God certainly loves to give His children good things [James 1:17]. But sometimes God will give us something that is bad for us out of His love for us. He does this to teach us that we are better off without such a thing and to also teach us that He knows best: we should listen to His advice.
God only wants the best for us [Jeremiah 29:11; John 10:10; 3 John:1-2]. And He will constantly try to give it to us. But if we’re not wise enough to take it He won’t force it on us. Instead, He’ll give us what we think we want thereby providing us the regretful opportunity to learn the hard way that what we wanted wasn’t really as good as we thought it would be.
Wise people think their ideas through [Luke 14:28-32]. They look at the pros and cons. If the cons outweigh the pros, they wisely decide not to move forward. Only a fool would continue with a plan that was destined to fail.
Sometimes we have our heart set on something and are so enamored with the idea that we don’t see the pitfalls in front of us. It is at times like this that we need the counsel of someone who knows more than we do and who is not so emotionally attached to the situation.
Wise people are humble. They realize they may not have all the answers.
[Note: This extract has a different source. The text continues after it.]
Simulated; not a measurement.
{"subject": "A step of wet etching: the Ge–H bond of GeH(GeH₃)F–H, attacked in water by HO₂⁻, as an oxidant, with 3 further water molecules", "context": "The cluster is a free molecule that stands for one site of germanium, with no lattice to hold it. The etchant is met in the SC-1 clean. Clusters and etchants are crossed systematically, so this needn't be a workable etch, and one step's rate isn't a film's etch rate.", "cluster_smiles": "[F][GeH:1]([GeH3])[H:2]", "etchant_smiles": "[O-:3][OH:4]", "numbered_atoms": "1 is the centre, 2 leaves it, and 3 or an atom like it attacks, and parts from 4. Protons on N, O, S and halogens are free to move, so the names are of the starting forms.", "total_charge": -1, "method": {"search": "A learned potential (OrbMol-v2), with a correction for the solvent that we fitted to DFT, searched at random for the complexes, intermediates and saddles, with protons passing directly or by way of the other molecules. It kept only paths on which the named etchant breaks the named bond, though a water may bind the centre too, and which leave the cluster's other bonds whole. So an attack by another of the molecules, on another bond or on a capping group may be faster. Most of that search ran on a quicker network that we taught to copy the potential, which then refined the lowest. All structures are closed shells, so no path by way of radicals, or of the solid's own electrons and holes, was searched.", "structures_and_vibrations": "B3LYP-D4 in PySCF, in a C-PCM continuum of water with SMD's radii (but at least 2 Å for metals), then converged the lowest candidates, followed each saddle downhill to both its ends by relaxations in short steps, and gave the vibrations, by differences of its forces. Its basis is def2-SVP on H to F, and def2-TZVP on heavier atoms without the main groups' f functions, with diffuse functions on N, chalcogens and halogens. Every structure, vibration and energy here is from DFT or beyond. B3LYP-D4 can misjudge two unlike saddles by 30 kJ/mol against ωB97M-V, so one that it passed over may be lower in that method.", "energies": "Final energies are single points by PySCF, in the def2-TZVPD basis with density fitting, in SMD's continuum of water at 25 °C, with SMD18's radii for Br and I and at least 2 Å for each metal. Elements past Kr have def2's scalar-relativistic core potentials, and there is no other relativity, no spin–orbit coupling and no counterpoise correction. The second continuum is C-PCM, with 1.2 times the van der Waals radii (1.32 Å for H, and at least 2.4 Å for metals) and no surface tensions. The values in a vacuum are on the same structures. There most ions with two or more negative charges don't bind their last electrons, which only the basis holds in. CCSD(T) is a composite estimate of its basis limit in a vacuum, with ωB97M-V's solvation energy added: Hartree–Fock in quadruple zeta, MP2's correlation extrapolated from triple and quadruple zeta (both by PySCF), and Psi4's DLPNO-CCSD(T) less its local MP2 in triple zeta, with its normal cut-offs, but for a tight one on pairs and looser ones on triples. The bases are jun-cc-pV(n+d)Z for H, B to F and Al to Cl, cc-pwCVnZ for the d block, and aug-cc-pwCVnZ less its 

"B3u (∥ a)", "relative_intensity": 7, "raman_active": false, "kinetic_energy": "B 74%, O 25%"}, {"frequency_cm-1": 679, "symmetry": "B1g", "relative_intensity": null, "raman_active": true, "kinetic_energy": "B 75%, O 24%"}, {"frequency_cm-1": 681, "symmetry": "B1u (∥ c)", "relative_intensity": 0, "raman_active": false, "kinetic_energy": "B 61%, O 38%"}, {"frequency_cm-1": 683, "symmetry": "B3g", "relative_intensity": null, "raman_active": true, "kinetic_energy": "B 62%, O 37%"}, {"frequency_cm-1": 714, "symmetry": "Ag", "relative_intensity": null, "raman_active": true, "kinetic_energy": "O 65%, B 35%"}, {"frequency_cm-1": 716, "symmetry": "B2u (∥ b)", "relative_intensity": 2, "raman_active": false, "kinetic_energy": "O 64%, B 35%"}, {"frequency_cm-1": 722, "symmetry": "Au", "relative_intensity": null, "raman_active": false, "kinetic_energy": "B 70%, O 30%"}, {"frequency_cm-1": 724, "symmetry": "B2g", "relative_intensity": null, "raman_active": true, "kinetic_energy": "B 70%, O 30%"}, {"frequency_cm-1": 727, "symmetry": "B3g", "relative_intensity": null, "raman_active": true, "kinetic_energy": "O 54%, B 46%"}, {"frequency_cm-1": 727, "symmetry": "B1u (∥ c)", "relative_intensity": 0, "raman_active": false, "kinetic_energy": "O 53%, B 47%"}, {"frequency_cm-1": 746, "symmetry": "B3g", "relative_intensity": null, "raman_active": true, "kinetic_energy": "O 79%, B 21%"}, {"frequency_cm-1": 748, "symmetry": "B1u (∥ c)", "relative_intensity": 0, "raman_active": false, "kinetic_energy": "O 77%, B 22%"}, {"frequency_cm-1": 751, "symmetry": "Ag", "relative_intensity": null, "raman_active": true, "kinetic_energy": "O 79%, B 21%"}, {"frequency_cm-1": 752, "symmetry": "B2u (∥ b)", "relative_intensity": 3, "raman_active": false, "kinetic_energy": "O 79%, B 21%"}, {"frequency_cm-1": 900, "symmetry": "B3u (∥ a)", "relative_intensity": 0, "raman_active": false, "kinetic_energy": "O 82%, B 18%"}, {"frequency_cm-1": 901, "symmetry": "Au", "relative_intensity": null, "raman_active": false, "kinetic_energy": "O 80%, B 19%"}, {"frequency_cm-1": 903, "symmetry": "B2g", "relative_intensity": null, "raman_active": true, "kinetic_energy": "O 81%, B 19%"}, {"frequency_cm-1": 904, "symmetry": "B1g", "relative_intensity": null, "raman_active": true, "kinetic_energy": "O 81%, B 19%"}, {"frequency_cm-1": 924, "symmetry": "B1g", "relative_intensity": null, "raman_active": true, "kinetic_energy": "O 78%, B 22%"}, {"frequency_cm-1": 926, "symmetry": "Au", "relative_intensity": null, "raman_active": false, "kinetic_energy": "O 78%, B 22%"}, {"frequency_cm-1": 929, "symmetry": "B3u (∥ a)", "relative_intensity": 0, "raman_active": false, "kinetic_energy": "O 78%, B 22%"}, {"frequency_cm-1": 930, "symmetry": "B2g", "relative_intensity": null, "raman_active": true, "kinetic_energy": "O 77%, B 23%"}, {"frequency_cm-1": 1082, "symmetry": "Ag", "relative_intensity": null, "raman_active": true, "kinetic_energy": "O 93%", "motion": "stretches B–O"}, {"frequency_cm-1": 1082, "symmetry": "B2u (∥ b)", "relative_intensity": 10, "raman_active": false, "kinetic_energy": "O 93%", "motion": "stretches B–O"}, {"frequency_cm-1": 1082, "symmetry": "B1u (∥ c)", "relative_intensity": 0, "raman_active": false, "kinetic_energy": "O 93%", "motion": "stretches B–O"}, {"frequency_cm-1": 1083, "symmetry": "B3g", "relative_intensity": null, "raman_active": true, "kinetic_energy": "O 93%", "motion": "stretches B–O"}, {"frequency_cm-1": 1193, "symmetry": "B1u (∥ c)", "relative_intensity": 0, "raman_active": false, "kinetic_energy": "B 53%, O 47%", "motion": "stretches B–O"}, {"frequency_cm-1": 1193, "symmetry": "Ag", "relative_intensity": null, "raman_active": true, "kinetic_energy": "B 54%, O 46%", "motion": "stretches B–O"}, {"frequency_cm-1": 1194, "symmetry": "B3g", "relative_intensity": null, "raman_active": true, "kinetic_energy": "B 52%, O 48%", "motion": "stretches B–O"}, {"frequency_cm-1": 1194, "symmetry": "B2u (∥ b)", "relative_intensity": 63, "raman_active": false, "kinetic_energy": "B 52%, O 48%", "motion": "stretches B–O"}, {"frequency_cm-1": 1220, "symmetry": "B1u (∥ c)", "relative_intensity": 4, "raman_active": false, "kinetic_energy": "B 83%, O 17%", "motion": "stretches B–O"}, {"frequency_cm-1": 1220, "symmetry": "Ag", "relative_intensity": null, "raman_active": true, "kinetic_energy": "B 82%, O 18%", "motion": "stretches B–O"}, {"frequency_cm-1": 1225, "symmetry": "B2u (∥ b)", "relative_intensity": 9, "raman_active": false, "kinetic_energy": "B 84%, O 16%", "motion": "stretches B–O"}, {"frequency_cm-1": 1225, "symmetry": "B3g", "relative_intensity": null, "raman_active": true, "kinetic_energy": "B 83%, O 17%", "motion": "stretches B–O"}, {"frequency_cm-1": 1247, "symmetry": "B2g", "relative_intensity": null, "raman_active": true, "kinetic_energy": "B 59%, O 41%", "motion": "stretches B–O"}, {"frequency_cm-1": 1248, "symmetry": "Au", "relative_intensity": null, "raman_active": false, "kinetic_energy": "B 59%, O 41%", "motion": "stretches B–O"}, {"frequency_cm-1": 1271, "symmetry": "B3u (∥ a)", "relative_intensity": 5, "raman_active": false, "kinetic_energy": "B 61%, O 39%", "motion": "stretches B–O"}, {"frequency_cm-1": 1287, "symmetry": "B1g", "relative_intensity": null, "raman_active": true, "kinetic_energy": "B 61%, O 38%", "motion": "stretches B–O"}, {"frequency_cm-1": 1320, "symmetry": "Au", "relative_intensity": null, "raman_active": false, "kinetic_energy": "B 54%, O 46%", "motion": "stretches B–O"}, {"frequency_cm-1": 1324, "symmetry": "B2g", "relative_intensity": null, "raman_active": true, "kinetic_energy": "B 54%, O 46%", "motion": "stretches B–O"}, {"frequency_cm-1": 1333, "symmetry": "B1g", "relative_intensity": null, "raman_active": true, "kinetic_energy": "B 55%, O 45%", "motion": "stretches B–O"}, {"frequency_cm-1": 1343, "symmetry": "B3u (∥ a)", "relative_intensity": 8, "raman_active": false, "kinetic_energy": "B 55%, O 45%", "motion": "stretches B–O"}, {"frequency_cm-1": 1388, "symmetry": "Ag", "relative_intensity": null, "raman_active": true, "kinetic_energy": "B 71%, O 29%", "motion": "stretches B–O"}, {"frequency_cm-1": 1409, "symmetry": "B2u (∥ b)", "relative_intensity": 0, "raman_active": false, "kinetic_energy": "B 71%, O 29%", "motion": "stretches B–O"}, {"frequency_cm-1": 1409, "symmetry": "B3u (∥ a)", "relative_intensity": 5, "raman_active": false, "kinetic_energy": "B 75%, O 25%", "motion": "stretches B–O"}, {"frequency_cm-1": 1410, "symmetry": "Au", "relative_intensity": null, "raman_active": false, "kinetic_energy": "B 76%, O 24%", "motion": "stretches B–O"}, {"frequency_cm-1": 1414, "symmetry": "B1u (∥ c)", "relative_intensity": 100, "raman_active": false, "kinetic_energy": "B 71%, O 28%", "motion": "stretches B–O"}, {"frequency_cm-1": 1422, "symmetry": "B1g", "relative_intensity": null, "raman_active": true, "kinetic_energy": "B 73%, O 27%", "motion": "stretches B–O"}, {"frequency_cm-1": 1435, "symmetry": "B2g", "relative_intensity": null, "raman_active": true, "kinetic_energy": "B 74%, O 26%", "motion": "stretches B–O"}, {"frequency_cm-1": 1445, "symmetry": "B3g", "relative_intensity": null, "raman_active": true, "kinetic_energy": "B 71%, O 29%", "motion": "stretches B–O"}, {"frequency_cm-1": 1448, "symmetry": "B2g", "relative_intensity": null, "raman_active": true, "kinetic_energy": "B 73%, O 27%", "motion": "stretches B–O"}, {"frequency_cm-1": 1451, "symmetry": "B3u (∥ a)", "relative_intensity": 0, "raman_active": false, "kinetic_energy": "B 73%, O 27%", "motion": "stretches B–O"}, {"frequency_cm-1": 1454, "symmetry": "B1g", "relative_intensity": null, "raman_active": true, "kinetic_energy": "B 73%, O 27%", "motion": "stretches B–O"}, {"frequency_cm-1": 1456, "symmetry": "B1u (∥ c)", "relative_intensity": 18, "raman_active": false, "kinetic_energy": "B 71%, O 29%", "motion": "stretches B–O"}, {"frequency_cm-1": 1457, "symmetry": "Au", "relative_intensity": null, "raman_active": false, "kinetic_energy": "B 73%, O 27%", "motion": "stretches B–O"}, {"frequency_cm-1": 1476, "symmetry": "Ag", "relative_intensity": null, "raman_active": true, "kinetic_energy": "B 70%, O 30%", "motion": "stretches B–O"}, {"frequency_cm-1": 1476, "symmetry": "B2u (∥ b)", "relative_intensity": 6, "raman_active": false, "kinetic_energy": "B 70%, O 30%", "motion": "stretches B–O"}, {"frequency_cm-1": 1583, "symmetry": "B3g", "relative_intensity": null, "raman_active": true, "kinetic_energy": "B 69%, O 31%", "motion": "stretches B–O"}]}, "ground_state": {"method": "r²SCAN", "program": "dft", "energy_above_hull_meV_per_atom": 17, "magnetic_order": "none"}, "notes_on_the_results": {"notes": ["The Born charges, as means over directions and each element's atoms, are 4.15 for La, 2.29 for B, −1.83 for O and −1.42 for F. A line's dipole needn't follow from the mean Born charges, since their principal values run from 0.81 to 3.20 for B, from −3.04 to −0.65 for O and from −1.98 to −0.92 for F."]}, "run_times": {"this_property": ["r²SCAN DFPT Γ-point phonons, permittivity and Born charges with their ground state (64 atoms, 18 k-points, further k-points of its own for the field's response): 4.5 min on 16 vCPUs (AMD EPYC)."]}}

So they seek out and heed the advice of those who know more than they [Proverbs 12:15; 19:20; 14:16; 1:5; 1:20-23 et. al].
And there is no wiser counsel than God [Psalm 119:105; Proverbs 1:7 et. al]. God gave Israel the advice they needed to hear. But they ignored it, thinking they knew better. So God let them have their way.
There was no more need for discussion so Samuel sent every man back to his own city. Israel was going to get their king. And they were going to regret it.